The history of Kauai Hawaii is shaped in large part by its geographic location as the westernmost of the islands in the main archipelago. This means that the first arrivals—voyagers from the Marquesas Islands who began appearing in about 300 to 450 A.D. and gave the islands the name Hawaii—landed here first and then moved further eastward to other islands. For several hundred years, more explorers and voyagers from the Society Islands, including Tahiti, Fiji, and other Polynesian islands, continued to come to Kauai.
While facts about Kauai indicate that Europeans made landfall prior to Captain James Cook’s arrival in 1778, they did not accurately chart the islands or claim them. Captain Cook did, and events in Kauai history show that his first landfall also was on this westernmost island. This was on his third voyage, and the reason for Kauai landfall was that he, too, was coming from the South Pacific. He named the islands the Sandwich Islands, after one of his voyage sponsors, the Earl of Sandwich. His discovery is marked by a memorial statue in Hofgaard Park in Waimea, near the turnoff to reach the spectacular Waimea Canyon Lookout, known as the Grand Canyon of the Pacific.

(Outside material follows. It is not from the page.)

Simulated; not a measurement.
{"material": "Pnma SrCaGe(100) on Fm-3m MgO(100)", "family": "junctions of semiconductors and insulators", "design": {"substrate": "MgO", "film": "SrCaGe", "fit": 1}, "method": "One abrupt interface between two stoichiometric slabs in vacuum, at 0 K, with the film strained to the substrate. Indices are on the axes of each space group's standard setting. Each crystal was relaxed beforehand in r²SCAN+rVV10 in VASP. The learned potential PET-MAD ranked its faces and endings, and with D3 chose the arrangement, and but for magnetic metals and some other magnets set the film's thinning and inner displacements and each slab's far face, which DFT holds as they are. r²SCAN+rVV10 in our DFT code (PAW, 480 eV, dipole correction) relaxed up to 6 Å on each side of the interface, and the same atoms of each slab alone, for up to three pairs of endings. The values are those of the pair with the highest work of separation less the cost of its two cuts, which is the potential's less what the bare slabs gain in DFT. Band edges are those of the unstrained bulk crystals in HSE06, plus any spin–orbit shift from r²SCAN in VASP, lined up by the atoms' potentials in each slab's middle, and followed to the interface along any field there.", "check_against_measurements": {"summary": "The valence offsets were compared with published measurements on 103 pairs, whatever face was measured, and the conduction offsets on 40, many of them derived from measured gaps. They were 0.91 and 0.93 eV off (root mean square). Half of the valence offsets were within 0.38 eV, but 19 missed by over 1 eV, and the worst by 3.9 eV. Sorted afterwards, those with a face that is said to be made neutral by a partly filled plane, or with a warning of a field, did no better than predicting no change, and those with a gap of over 6 eV were about 1.2 eV off. The work and the dipole are unchecked. About a fifth of the library was added after this comparison: most of its magnets, ordered alloys and semimetals, every crystal of over 24 atoms, and those with Pr, Nd or a noble gas.", "properties": {"valence offset": {"bar": "missed, with a mean error in a change of 0.92 eV, against a bar of 0.35 and 1.76 for predicting no change", "least_change_taken_as_resolved": "0.95 eV"}, "conduction offset": {"bar": "missed, with a mean error in a change of 0.70 eV, against a bar of 0.35 and 1.42 for predicting no change", "least_change_taken_as_resolved": "0.95 eV"}}}, "known_limit": "Our DFT code often warns that a k-mesh, which is shifted off Γ, lacks the crystal's symmetry. For 107 bulk crystals with that warning, the HSE06 gaps were within 0.1 eV of VASP's. Its effect on the slabs is untested.", "warnings": ["Nothing tests how far the two crystals would react in time, or whether this interface could be grown. Other faces, endings or oxygen contents can give very different values."], "caution": "Some of these results are doubtful; see the notes after them.", "substrate": {"formula": "MgO", "space_group": "Fm-3m", "lattice_lengths_A": [4.185, 4.185, 4.185], "face": "(100)", "cells_in_the_ending": 1, "outer_planes_before_relaxing": "MgO, MgO at 2.1 Å", "on_the_relaxed_bare_face": "each element's outermost atom lies at a depth of 0.0 Å for O and 0.0 Å for Mg", "hse06_gap_eV": 6.69, "r2scan_rvv10_gap_without_spin_orbit_coupling_eV": 5.78, "spin_orbit_coupling_included": false, "bare_ionisation_energy_eV": 6.3, "bare_electron_affinity_eV": -0.39}, "film": {"formula": "SrCaGe", "space_group": "Pnma", "lattice_lengths_A": [8.089, 4.923, 9.116], "face": "(100)", "cells_in_the_ending": 1, "outer_planes_before_relaxing": "Sr, Ca at 1.0 Å, Ge₂ at 1.8 Å, Ca at 2.7 Å", "on_the_relaxed_bare_face": "each element's outermost atom lies at a depth of 0.0 Å for Sr, 0.6 Å for Ca and 1.3 Å for Ge", "note": "The lattice lengths are the unstrained crystal's, and the bare levels the strained film's.", "hse06_gap_eV": 0.86, "r2scan_rvv10_gap_without_spin_orbit_coupling_eV": 0.73, "spin_orbit_coupling_included": true, "bare_ionisation_energy_eV": 2.31, "bare_electron_affinity_eV": 1.46}, "fit": "2 cells of SrCaGe(100) on 10 of MgO(100), with [010] along [01-2], in 87.6 Å² and 252 atoms; the film is strained by +2.6% and −5.0% in the plane and +1.0% along its normal", "values": {"valence_offset_eV": 4.56, "conduction_offset_eV": -1.28, "work_of_separation_J_per_m2": 0.42, "shortest_distance_across_A": 2.65, "interface_dipole_eV": 0.58, "alignment": "straddling (type I), with the lower conduction edge in SrCaGe and the higher valence edge in SrCaGe"}, "standard_errors": {}, "definitions": {"valence_offset_eV": "The film's valence edge less the substrate's.", "conduction_offset_eV": "The film's conduction edge less the substrate's.", "work_of_separation_J_per_m2": "The energy to part the interface into two relaxed slabs, with the film still strained.", "shortest_distance_across_A": "The shortest distance between an atom of the substrate and one of the film.", "interface_dipole_eV": "How far joining raises the film's levels against the substrate's, from where a common vacuum level puts them."}, "search": ["the learned potential PET-MAD, with D3's dispersion, relaxed 32 placings, and has a work of separation of 0.37 J/m² for this one", "MgO ends, before relaxing and in one cell of its face, in MgO, MgO at 2.1 Å", "SrCaGe ends, before relaxing and in one cell of its face, in Sr, Ca at 1.0 Å, Ge₂ at 1.8 Å, Ca at 2.7 Å"], "other_endings": [], "bonding": "shortest distance across 2.65 Å (Sr–O, the film's atom first); contacts within 1.17 times their covalent radii and 0.7 Å of both atoms' shortest: Sr–O 3.4 per nm² at 2.65–2.88 Å, Ca–O 2.3 per nm² at 2.72–2.79 Å, Sr–Mg 4.6 per nm² at 2.99–3.15 Å, Ca–Mg 3.4 per nm² at 3.18–3.45 Å", "structure": {"cell_A": [[2.959, 8.877, 0.0], [-8.877, 2.959, 0.0], [0.0, 0.0, 56.0]], "symbols": "Mg O Mg O Mg O Mg O Mg O Mg O Mg O Mg O Mg O Mg O Mg O Mg O Mg O Mg O Mg O Mg O Mg O Mg O Mg O Mg O Mg O Mg O Mg O Mg O Mg O Mg O Mg O Mg O Mg O Mg O Mg O Mg O Mg O Mg O Mg O Mg O Mg O Mg O Mg O Mg O Mg O Mg O Mg O Mg O Mg O Mg O Mg O Mg O Mg O Mg O Mg O Mg O Mg O Mg O Mg O Mg O Mg O Mg O Mg O Mg O Mg O Mg O Mg O Mg O Mg O Mg O Mg O Mg O Mg O Mg O Mg O Mg O Mg O Mg O Mg O Mg O Mg O Mg O Mg O Mg O Mg O Mg O Mg O Mg O Mg O Mg O Mg O Mg O Mg O Mg O Sr Ca Ge Ge Ca Sr Sr Ca Ge Ge Ca Sr Sr Ca Ge Ge Ca Sr Sr Ca Ge Ge Ca Sr Sr Ca Ge Ge Ca Sr Sr Ca Ge Ge Ca Sr Sr Ca Ge Ge Ca Sr Sr Ca Ge Ge Ca Sr Sr Ca Ge Ge Ca Sr Sr Ca Ge Ge Ca Sr Sr Ca Ge Ge Ca Sr Sr Ca Ge Ge Ca Sr", "substrate_atoms": 180, "positions_from_the_learned_potential_A": [[-5.92, 2.96, 6.68], [-4.44, 4.44, 6.66], [-4.44, 4.44, 8.77], [-5.92, 2.96, 8.79], [-2.96, 5.92, 10.86], [-4.44, 4.44, 10.88], [-4.44, 4.44, 12.96], [-5.92, 5.92, 12.96], [-5.92, 2.96, 15.06], [-4.44, 4.44, 15.06], [-4.44, 4.44, 17.15], [-2.96, 2.96, 17.15], [-5.92, 2.96, 19.23], [-4.44, 4.44, 19.23], [-4.41, 4.43, 21.31], [-5.92, 2.96, 21.31], [-5.91, 3.02, 23.29], [-4.46, 4.5, 23.42], [-5.92, 5.92, 6.68], [-4.44, 7.4, 6.66], [-4.44, 7.4, 8.77], [-5.92, 5.92,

Christian history of Kauai is chronicled in the opposite geographic direction. This is because the first missionaries came from the North American mainland, primarily from Massachusetts and other New England states. Therefore, they landed first on the easternmost islands, beginning with the Big Island of Hawaii. Kauai was the last island to receive Christian missionaries, and you can see this at the elegant little Hanalei Church, which plays an important part in Kauai history as the oldest church building on the island.

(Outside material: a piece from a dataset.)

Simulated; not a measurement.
{"formula": "Bi3GaS6", "space_group": "Cmc2_1", "property": "effective masses", "method": {"name": "r²SCAN+rVV10 without spin–orbit coupling or phonons, as the bare bands' conductivity masses, averaged over each edge's carriers at 300 K", "program": "The DFT code and BoltzTraP2 26.3.1", "known_error": "Without spin–orbit coupling, masses in compounds of Tl, Pb, Bi, Po or At can be far off, and in our tests on two lead chalcogenides were about four times the measured ones or more."}, "notes": ["A carrier's mass is the harmonic mean over directions.", "The distance to the next band is the least at one k-point, among the states within 0.1 eV of the edge.", "Spin–orbit coupling on its heavy atoms can change the masses markedly.", "Coordinates of k are in the reciprocal axes of the conventional cell.", "The remaining notes are on the crystal's structure and ground state.", "Without spin–orbit coupling, the gap in r²SCAN+rVV10 of a compound of Pb, Bi or Po can be far wider than the real one, as it is in PbTe and Bi₂Te₃.", "With spin–orbit coupling a gap in r²SCAN+rVV10 is usually too narrow, so it needn't be nearer the real one than the gap without."], "caution": "Some of these results are doubtful; see the notes after them.", "structure": {"cell": {"a": 10.984, "b": 13.597, "c": 6.538}, "sites": [["Bi", "4a", 0, 0.1019, 0], ["Bi", "8b", 0.1861, 0.3959, 0.0706], ["Ga", "4a", 0, 0.3022, 0.6146], ["S", "4a", 0, 0.2798, 0.2744], ["S", "4a", 0, 0.4553, 0.7572], ["S", "8b", 0.1608, 0.028, 0.2877], ["S", "8b", 0.1639, 0.2353, 0.7826]], "relaxed_in": "r²SCAN+rVV10", "starting_structure": "a calculated one from the Alexandria database"}, "values": {"electron_mass_mₑ": 0.43, "electron_masses_by_direction_mₑ": {"along a": 0.3, "along b": 0.38, "along c": 0.98}, "electron_density_of_states_mass_mₑ": 0.74, "effective_density_of_conduction_states_at_300_K_per_cm3": 1.6e+19, "conduction_bottom_at": "near k = (0, 0, 0.43)", "distance_to_the_next_conduction_band_eV": 0.0, "hole_mass_mₑ": 1.8, "hole_masses_by_direction_mₑ": {"along c": 1.2, "along a": 1.5, "along b": 4.3}, "hole_density_of_states_mass_mₑ": 5.5, "effective_density_of_valence_states_at_300_K_per_cm3": 3.3e+20, "valence_top_at": "zone-boundary point k = (0, 1, 0)", "distance_to_the_next_valence_band_eV": 0.0}, "ground_state": {"method": "r²SCAN+rVV10", "program": "dft", "energy_above_hull_meV_per_atom": 34, "magnetic_order": "none"}, "notes_on_the_results": {"notes": ["HSE06 puts the valence top at zone-boundary point k = (0.5, 0.5, 0.5), so the holes' masses may differ from these."]}, "run_times": {"this_property": ["r²SCAN+rVV10 single point with band energies, 6 runs (20 atoms, 24 k-points): from 15 s (bands at 27 k-points) to 84 s (bands at 320 k-points) on 16 vCPUs (AMD EPYC), summing to 5.9 min.", "r²SCAN+rVV10 single point with band energies (20 atoms, 24 k-points, bands at 1 k-point): 16 s on 4 vCPUs (AMD EPYC).", "BoltzTraP2, band interpolation and Boltzmann transport (20 atoms, 10 bands, 665 irreducible k-points): 12 s on 4 vCPUs (Intel Xeon).", "Together these used 97 vCPU-minutes."]}}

Another of the interesting facts about Kauai is that it is geologically the oldest of the islands. Nicknamed the Garden Isle, it is the least visited, least explored, and most rugged. This is one of the island’s attractions. Hiking into its pristine interior is an expedition, as is driving on the Hanalei roads and bridges.
Kauai was once home to a mysterious and perhaps mythical tribe called the Menehune, who were found on no other island. This tribe and the island’s isolation provide the foundation for the history of Kauai as an independent kingdom. During the era of Western discovery, King Kamehameha I of the Big Island unified all the Hawaiian Islands except for Kauai and its tiny neighbor Niihau, part of Kauai County. The latter, known as the Forbidden Isle, has been privately owned by a single family since 1864—more evidence of the independent streak of this westernmost island in the Hawaiian archipelago.
King Kamehameha’s history of Kauai invasions were repelled by the King of Kauai (Kaumuali’I) in 1796 and again in 1803. These successes were undoubtedly bolstered by the severe weather that sank many of the invading ships during the first invasion attempt and by an outbreak of what was probably cholera during the second invasion, which was launched from Honolulu on Oahu Island. Kamehameha assembled a formidable armada in Waikiki in preparation for his third invasion in 1810. It appears that King Kaumuali’I was unwilling to risk the Kauai history of independence to try his luck a third time. Thus, he voluntarily ceded, and Kauai peacefully became part of the Hawaiian kingdom.
One of the most interesting facts about Kauai and the history of Hawaii as a whole is that the archipelago was one of only four independent countries before it became a U.S. state—joining the Republic of Texas, the Vermont Republic, and the California Republic.